This is just an excerpt from the whole movie review. Again, just Kristen's parts. Click the source for the entirety of the article.
"And Fanning's weak effort is a crying shame, because Kristen Stewart is a revelation as Joan Jett. She absolutely fucking nails it. I'm sure it helped to have Jett herself on set for reference purposes, but that doesn't downgrade the bravado of the performance. From the moment she appears on screen she's a nuclear missile homing in on rock and roll stardom, who isn't going to let any motherfucker stand in her way. While Fanning has the showier role in Currie, Stewart's got the tougher assignment. Currie is living a cliche rock lifestyle because she doesn't know any better; Jett's living it to prove that she can, and because she knows she has to in order to get what she wants. The self-awareness, and self-assurance, in Stewart's performance is amazing, and completely unpredicted by anything I've seen her do before. It's a performance that to an extent even saves the film. With a lesser actress in the role, the Runaways would have been a total train wreck, as opposed to the merely OK movie that it is. I'll even go a step further. Kristen Stewart does a better job of channeling Joan Jett here than Joaquin Phoenix did of channeling Johnny Cash in Walk the Line. She's that damn good.
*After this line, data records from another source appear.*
When Sc₄TiO₈ (C2/m) is calculated with MACE-MPA-0 (machine-learned potential), the compression modulus is 114 GPa.

When Al₂Ga₂N₂PAs (Fmm2) is calculated with SG4, the formation energy is -0.37 eV atom⁻¹.

We ran hybrid DFT (HSE06) on CdSnCl6 (R-3) and found that its formation energy is -1.03 eV atom⁻¹.

We ran hybrid DFT (HSE06) on CdHgMn₂Te₄ (P3m1) (remark: not the ground state; without LO-TO splitting) and found that its highest Γ-point phonon frequency is 190 1/cm.

When wurtzite CdSe (P63mc) (-1.5% uniaxial strain along [11-20]) is calculated with DFT (r2SCAN) (remark: without LO-TO splitting), the highest Γ-point phonon frequency is 185 1/cm.

When IrGe₂ (Pnnm) is calculated with DFT (LDA), the calculated bandgap is 0.00 eV.

We ran DFT (PBEsol) on BeMgSn2As4 (I-42m) (remark: doubtful: the gap is so narrow that the bands may be crossed or inverted) and found that its calculated direct gap E_g,dir is 0.158 eV.

When SrAgSn (P63/mmc) is calculated with rev-vdW-DF2 (remark: doubtful), the average DOS within approximately ±0.2 eV of the Fermi level is 0.730 states/eV per atom.

We ran hybrid DFT (HSE06) on FeCo3Pt2 (P2/m) (remark: doubtful; without LO-TO splitting) and found that its highest Γ-point phonon frequency is 277 1/cm.

When CdHg₂Te₃ (Cmc2₁) is calculated with DFT (r2SCAN), the formation energy is -0.31 eV atom⁻¹.

When WRuPtNi (Pmmm) is calculated with DFT (r2SCAN), the average DOS within approximately ±0.4 eV of the Fermi level is 0.809 states/eV per atom, the highest Γ-point phonon frequency of the simulation cell is 231.7 1/cm and the enthalpy of mixing ΔH_mix from the P4/mmm end members WRu₂Ni and WPt₂Ni is -70.70 meV/atom.

We ran DFT (r2SCAN) on ordered Sc₀.₅Al₀.₅N (P4̄m2) (-2% biaxial strain in the (001) plane) and found that its a-axis lattice constant is 3.196 Å, its unit-cell edge length c is 4.769 Å, its D_calc is 3.407 g/cm³, its mean nearest-neighbour distance is 1.958 Å, its shortest Sc–neighbor distance in the first coordination shell is 2.074 Å and its longest Sc–neighbour distance in the first coordination sphere is 2.074 Å.

When Ca₃La₃AlGa₂Si₃ (C2) is calculated with mBEEF, the average DOS within approximately ±0.4 eV of the Fermi level is 0.468 states/eV per atom.

We ran PET-MAD-S 1.6 (machine-learned potential) on PdPt₃S₄ (C2/m) and found that its formation energy is -0.25 eV atom⁻¹.

When Si2GeC (Cm) is calculated with DFT (LDA), the average DOS within approximately ±0.4 eV of the Fermi level is 0.073 states/eV per atom.

We ran DFT (PBEsol) on FeNi₃Al₄ (P4/mmm) (-1.2% biaxial strain in the (100) plane) and found that its average DOS within approximately ±0.2 eV of the Fermi level is 0.613 states/eV per atom, its energy relative to the unstrained structure is 2.577 meV/atom and its direction-averaged in-plane stress σ_ip (positive for tension) is -2.627 GPa.

We ran optB88-vdW on HfAg₅ (P4/mmm) (+1% biaxial strain in the (001) plane) and found that its average DOS within approximately ±0.2 eV of the Fermi level is 0.572 states/eV per atom and its direction-averaged in-plane stress σ_ip (positive for tension) is 0.775 GPa.

When Ag₃AsSe₄ (P4̄3m) (-0.8% biaxial strain in the (111) plane) is calculated with PBEsol+SOC (remark: doubtful), the average DOS within approximately ±0.2 eV of the Fermi level is 0.417 states/eV per atom.

When SnSiS₂Te₂ (P2₁) is calculated with BEEF-vdW, the formation energy is -0.31 eV atom⁻¹.

When In₃P₂As (C222) is calculated with DFT (LDA), the calculated bandgap is 0.22 eV.

We ran r2SCAN+D4 on Be₂CdZnSe₄ (R3m) and found that its CBM effective mass is 0.18 m_0.

We ran DFT (LDA) on NbVAu₂ (P4/mmm) (+0.75% biaxial strain in the (110) plane) and found that its average DOS within approximately ±0.2 eV of the Fermi level is 1.153 states/eV per atom and its mean Fermi speed is 3.389 10⁵ m/s.

We ran MACE-MPA-0 (machine-learned potential) on Ti₃Mo₂WGe₂Si (Amm2) and found that its average volume per atom is 15.6 Å^3/atom.

When Rb₂HgBr₃Cl (Cm) is calculated with DFT (r2SCAN), the calculated bandgap is 2.44 eV.

We ran DFT (PBEsol) on Li₂MgHgF₆ (R3) and found that its θ_D from the mean sound velocity is 317.1 K.

When KCdTlCl₆ (P312) is calculated with DFT (r2SCAN) (remark: without LO-TO splitting), the highest Γ-point phonon frequency is 248 1/cm.

When SrCdS2O8 (P-3m1) is calculated with DFT (r2SCAN) (remark: doubtful), the hole effective mass (harmonic mean over directions) is 2.686 m_0.

We ran r2SCAN+D3(BJ)-ATM on ZrTa (P4/nmm) and found that its average volume per atom is 20.3 Å^3/atom.

When Mo3Te2SSe3 (Cm) is calculated with HISS+SOC, the calculated bandgap is 1.31 eV.

When Mg₂LaTaO₆ (C2/m) is calculated with DFT (LDA), the average volume per atom is 13.0 Å^3/atom.

When Y4Zr2CN5 (C2/m) is calculated with DFT (PBEsol), the speed of sound (longitudinal, polycrystalline) is 7.718 km s⁻¹, the speed of sound (shear waves, polycrystal) is 4.689 km s⁻¹ and the θ_D from the mean sound velocity is 646.6 K.

We ran r2SCAN+D3(BJ) on Sr₂PtH₄ (I4/mmm) (-2% biaxial strain in the (001) plane) and found that its calculated direct gap E_g,dir is 1.448 eV.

About the only thing I can think to compare Stewart's performance to is Joseph Gordon-Levitt's in Mysterious Skin. I had zero expectations for either of them heading into their respective movies, and came out the other end strongly suspecting that they might in fact be among the best actors of their generation. Gordon-Levitt's proved me right on that assumption since; I can only hope Stewart shakes Bella out of her hair and gets a chance to do likewise.
Basically put, the Runaways is just all right. Stewart's performance aside, it's nothing special. It isn't daring enough to be more than a formulaic rock biopic, but despite all the teenage drug use and the brief lesbian scene between Stewart and Fanning (c'mon, you knew it would be in there... did you really need me to tell you about it?) it also isn't entertainingly trashy enough to be a legendary Gaggle of Starlets flick. It may, in fact, be the exact midpoint between I'm Not There and Satisfaction.
If it ends up doing for Kristen Stewart what the band itself did for Joan Jett though -- make her realize what she wants and what she's good at, and helps her get there -- then it'll all have been worth it."